TASK ITEM » List every person mentioned by name in the summary of Peace below, counting each individual once and including the married name where one is stated.

##### SELECTED PASSAGE #####

Peace: Detailed Summary

Peace at first sight seems to be the meandering recollections of an old man, Alden Dennis Weer, but if you read carefully, there are all kinds of secrets hidden in it.

This summary contains significant spoilers. If you have not read Peace, you should probably do so before continuing.

The Frame Story

The first sentence of the book is “The elm tree planted by Eleanor Bold, the judge’s daughter, fell last night.” It is not until you reach page 207 (Orb edition) that you discover where the tree was planted. Here Weer says, talking to Bill Batton, “Mrs. Porter? You heard her—she wants to plant a tree on my grave when I’m gone.” If you’ve been following closely, you will realize that Eleanor Bold’s married name is Porter. The elm tree was planted on Weer’s grave, and the book is being narrated by a ghost.

(There are interpretations of Peace that do not involve Weer being a ghost, but that he is remains the assumption in the vast majority of interpretations, and this will be taken as a given to simplify this summary.)

##### SUPPLIED RECORDS #####

DFT results

IrGaAl4(010) slab (I41/amd), d_slab = 10.5 Å
functional: rev-vdW-DF2
remark: doubtful: it includes the strain energy of another functional's geometry
surface energy γ: 1.4 J/m2

InSn5 (Cmmm), (010) surface, 14.4 Å film
functional: BEEF-vdW
remark: doubtful
surface energy γ: 0.4 J/m2

Cr2Al (P-3m1), (10-10) surface, 14.1 Å film
functional: r²SCAN
surface energy γ: 3.5 J/m2

Ti4CoSn(101) slab (P4/mcc), d_slab = 8.0 Å
functional: HSE
remark: doubtful: it includes the strain energy of another functional's geometry
surface energy γ: 1.5 J/m2

Ba2SrSb2(10-11) slab (P-3m1), d_slab = 12.3 Å
functional: r2SCAN+rVV10
remark: doubtful: it includes the strain energy of another functional's geometry
surface energy γ: 0.5 J/m2

BeCdSn2As4(100) slab (I-4), d_slab = 5.8 Å
functional: r2SCAN+rVV10
remark: doubtful: it includes the strain energy of another functional's geometry
surface energy γ: 0.9 J/m2

AuCoS2(11-20) slab (P63/mmc), d_slab = 6.6 Å
functional: r²SCAN
surface energy γ: 0.9 J/m2

NbCu2(100) slab (I4/mmm), d_slab = 4.1 Å
functional: DFT-LDA
remark: doubtful: it includes the strain energy of another functional's geometry
surface energy γ: 2.4 J/m2

InGa2AlP4 (P3m1), (11-20) surface, 9.8 Å film
functional: GGA-PBEsol
surface energy γ: 0.7 J/m2

Sn3Sb2As(100) slab (I4/mmm), d_slab = 8.5 Å
functional: HSE
remark: doubtful: it includes the strain energy of another functional's geometry
surface energy γ: 0.3 J/m2

Au(10-11) slab, d_slab = 12.1 Å
functional: rev-vdW-DF2
remark: doubtful: it includes the strain energy of another functional's geometry
surface energy γ: 1.0 J/m2
observed: Au (Fm-3m): mean surface energy = 1.39 J/m² (at the melting point)

ordered PbSe0.5Te0.5(100) slab (Pmn21), d_slab = 11.4 Å
functional: TM
remark: doubtful: it includes the strain energy of another functional's geometry
surface energy γ: 0.4 J/m2

WRhPt(110) slab (Imm2), d_slab = 8.9 Å
functional: BLYP
remark: doubtful: it includes the strain energy of another functional's geometry
surface energy γ: 1.7 J/m2

MoAs2(110) slab (C2/m), d_slab = 9.1 Å
functional: GGA-PBEsol
surface energy γ: 1.3 J/m2

MgPtIn(100) slab (I4mm), d_slab = 12.1 Å
functional: HSE
remark: doubtful: it includes the strain energy of another functional's geometry
surface energy γ: 1.2 J/m2

Sc2BiSe(11-20) slab (R3m), d_slab = 3.9 Å
functional: PET-OMAD-S (machine-learned potential)
surface energy γ: 0.8 J/m2

Hf2Mo3Ge4(100) slab (P21/c), d_slab = 12.8 Å
functional: PET-OMAD-S (machine-learned potential)
surface energy γ: 1.8 J/m2

BaSrPtSi(11-20) slab (R3m), d_slab = 10.7 Å
functional: PET-MAD-S 1.6 (machine-learned potential)
surface energy γ: 0.6 J/m2

La2Pd6B(0001) slab (P-3m1), d_slab = 10.6 Å
functional: HSE12s
remark: doubtful: it includes the strain energy of another functional's geometry
surface energy γ: 0.8 J/m2

TlCdAsBr6(11-20) slab (P312), d_slab = 6.9 Å
functional: SevenNet-l3i5 (machine-learned potential)
surface energy γ: 0.0 J/m2

PbHfO3(11-20) slab (R-3), d_slab = 11.3 Å
functional: r²SCAN
surface energy γ: 0.8 J/m2

Ag4Zn5Al(101) slab (P4/mmm), d_slab = 11.0 Å
functional: HSE
remark: doubtful: it includes the strain energy of another functional's geometry
surface energy γ: 0.8 J/m2

SrGeOSe2(100) slab (P212121), d_slab = 4.6 Å
functional: BEEF-vdW
remark: doubtful: it includes the strain energy of another functional's geometry
surface energy γ: 0.4 J/m2

Y3MnAl3Ge2(10-10) slab (P-62m), d_slab = 6.0 Å
functional: MS0
remark: not the ground state; doubtful: it includes the strain energy of another functional's geometry
surface energy γ: 1.3 J/m2

Ti2WCu4Al (P21/m), (010) surface, 5.0 Å film
functional: HSE
remark: doubtful: it includes the strain energy of another functional's geometry
surface energy γ: 1.9 J/m2

TaPd(110) slab (P4/mmm), d_slab = 5.9 Å
functional: DFT-LDA
remark: doubtful: it includes the strain energy of another functional's geometry
surface energy γ: 2.7 J/m2

Au2SnSb(11-20) slab (R-3m), d_slab = 6.1 Å
functional: GGA-PBEsol
surface energy γ: 0.7 J/m2

Mg2Sc2Zr (I4/mmm), (101) surface, 9.5 Å film
functional: PET-OMAD-S (machine-learned potential)
surface energy γ: 1.3 J/m2

Y2Ni2Ga(010) slab (Immm), d_slab = 10.6 Å
functional: GGA-PBEsol
surface energy γ: 1.5 J/m2

RbLiGeF6(11-20) slab (P312), d_slab = 5.2 Å
functional: DFT-LDA
surface energy γ: 0.4 J/m2

Sr3Au2Sn2 (C2/m), (001) surface, 15.1 Å film
functional: optPBE-vdW
remark: doubtful: it includes the strain energy of another functional's geometry
surface energy γ: 0.7 J/m2

W2RuPt(100) slab (I4/mmm), d_slab = 5.8 Å
functional: BEEF-vdW
remark: doubtful: it includes the strain energy of another functional's geometry
surface energy γ: 3.3 J/m2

#####

SOLUTION FOR THIS TASK »
- Alden Dennis Weer
- Eleanor Bold (married name: Porter)
- Bill Batton